/Logging---Best-Practices

... in the era of devops, log information and other machine data (e.g. runtime metrics, ...) are even more important when combined with automatic processing, analytics and alerting for service/support and product development. Here are some guidelines to make life a bit easier.

Logging - Best Practices (Draft)

In The "old" days ...

... more often than not, developers treated logs as some kind of an afterthought. While hammering out line after line of code, adding functionality and exstinguishing errors, it was THEM and THE DBUGGER (ok, sometimes printf).

... only afterwards, when a program misbehaved in its production environment, THE DEBUGGER was no longer an option. The only hope was (and is) that the application provided sufficient logging functionality.

Today ...

... in the era of devops, log information and other machine data (e.g. runtime metrics, ...) are even more important when combined with automatic processing, analytics and alerting for service/support and product development.

Log types

There are at least two kinds of logs:

  • Application logs

    Information of different level about state, behaviour and usage of the application for service, support and development.

Beware of data/information with special legal/technical security requirements. Most application logs can be read by any user/person with access to the system the application is running on.

  • Audit logs

    Detailed information about application events and actions for legal or security scrutiny.

An audit log is most likely an immutable protocol requiring special permissions and may contain ANY kind of information required to verify executed actions.

Use The Force Library, Luke

Anyone can write text to the console or a file, but this is not exactly logging.

At least, beside the text message, some ordering info (most likely a timestamp and something more) is required.

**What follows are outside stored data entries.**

Computed values

optB88-vdW gives tetragonal Sc₄HfRu (P4/mmm) a formation energy of -0.24 eV per atom.
r2SCAN gives cubic SrCaAl₄O₈ (F4̄3m) a formation energy of -3.08 eV per atom.
PET-OMat-S (machine-learned potential) gives tetragonal Nb₂Mn (I4/mmm) a formation energy of -0.05 eV per atom.
LDA gives Sc3AlGeO8 (Cm) (remark: doubtful: it includes the strain energy of another functional's geometry) a formation energy of -3.31 eV per atom.
SevenNet-l3i5 (machine-learned potential) gives tetragonal Au₃Hg₂In₃Te₈ (P4̄) a formation energy of -0.24 eV per atom.
vdW-DF predicts that monoclinic LiSc₂TaO₆ (P2₁/c) (remark: doubtful: it includes the strain energy of another functional's geometry) has a formation energy of -3.29 eV per atom.
HSE06 predicts that Zr3NbSi4 (Pm) has a formation energy of -0.93 eV per atom.
LDA gives monoclinic Mg₂Cd₂HgSeTe₄ (Cm) (remark: doubtful: it includes the strain energy of another functional's geometry) a formation energy of -0.52 eV per atom.
HSE06 predicts that LiCd2AlS4 (I-42m) has a formation energy of -1.07 eV per atom.
LDA gives trigonal Rh₃PtGa₂ (P3̄m1) (remark: doubtful: it includes the strain energy of another functional's geometry) a formation energy of -0.46 eV per atom.
r2SCAN+SOC predicts that tetragonal CaTiPt₂Ga (I4̄m2) (remark: doubtful: it includes the strain energy of another functional's geometry) has a formation energy of -0.94 eV per atom.
SOGGA predicts that monoclinic MoW₅Ru₂C₂N₂ (C2) has a formation energy of -0.06 eV per atom.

With that said, quite a lot of decisions are to be made:

  • when to start or stop logging
  • how to display only the required information
  • what is the optimal solution to minimize performance impact
  • where to place ordering info
  • which language to choose
  • what format should the log be
  • which time resolution/timezone to use
  • should the information only end up on the console, the file or ...
  • ...

THE best advice/practice

If possible, use an existing logging library. Really!

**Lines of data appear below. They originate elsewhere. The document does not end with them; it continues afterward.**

First-principles data

According to RPBE, a neutral silicon monovacancy (V_Si) (10-fold site) in TiCoGe2Si2 (No. 160) (24-atom simulation cell, with respect to the elemental phases) (remark: doubtful: it includes the strain energy of another functional's geometry) has a defect formation energy of 1.55 eV.
At the MACE-MPA-0 (machine-learned potential) level, a neutral silver monovacancy (V_Ag) in Cu3AgBr4 (No. 111) (32-atom supercell, -2% in-plane biaxial strain, (001)-oriented in the ordered crystal's frame, pure-element reservoirs) shows a defect formation energy of -0.61 eV.
According to SevenNet-l3i5 (machine-learned potential), a neutral niobium monovacancy (v_Nb) (site 2 of 2) in Nb4VS8 (No. 194) (26-atom simulation cell, with respect to the elemental phases) has a defect formation energy of 4.95 eV.
At the AM05 level, a neutral phosphorus self-interstitial (P_i) in α-CdP2 (24-atom simulation cell, Cd-rich chemical potentials) (remark: doubtful: it includes the strain energy of another functional's geometry) shows a defect formation energy of 2.01 eV.
According to SevenNet-0 (machine-learned potential), a neutral In-on-Ga antisite (site 3 of 4) in InGa4AlN6 (P3m1) (36-atom cell, from the pure elements) has a defect formation energy of 1.36 eV.
According to r2SCAN, a neutral H interstitial in SiGe (P1) (36-atom cell, Ge-rich) (remark: doubtful: it includes the strain energy of another functional's geometry) has a defect formation energy of 1.41 eV.
According to PET-OMat-S (machine-learned potential), a neutral silver monovacancy (V_Ag) (site 1 of 2) in Ag3In (No. 65) (+0.5% biaxial (110) strain, 32-atom supercell, In-rich conditions) has a defect formation energy of 0.29 eV.
At the PBEsol level, a neutral interstitial hydrogen atom (H_i) in TiSiC2 (No. 186) (32-atom simulation cell, with respect to the elemental phases) (remark: doubtful: it includes the strain energy of another functional's geometry) shows a defect formation energy of 0.36 eV.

Based on the chosen library and its configuration, the log library ...

  • takes care of the ordering problem by adding information like time, process-id, thread-id, application-name, etc.
  • provides structured layout of the information output
  • supports differents output formats like xml, json, csv, ...
  • filters log information according to severity levels
  • might even handle multiple targets

Other best practices

What to log ...

Events, states and metrics that help by identifying problems or verify regular/expected behaviour.

Examples of user/admin messages (usually to stdout)

  • Application started
  • Opened database xyz
  • Could not write file. path="c:..."
  • Configuration updated. User="someone"

Examples of developer messages (usually to stderr)

  • [Database.cs:4711][Handler]NullPointer exception ...

What NOT to log ...

Do NOT log business data in an application log as plaintext (you might be required to do so in an audit log).

BAD Examples:

  • Transferring 1.000€ using Visa 1234-1234-1234-1234 123 of FirstName LastName ...
  • User LastName, FirstName accessed web page "https://bad.content.org"

Better/Good:

  • Transferrig money. Amount: €1000, CredentialsId: "4ee6608f-09c0-404d-93b1-65a8b398bc32"
  • Web page accessed. User: "user0071", UrlHash: "(sha1)cf23df2207d99a74fbe169e3eba035e633b65d94"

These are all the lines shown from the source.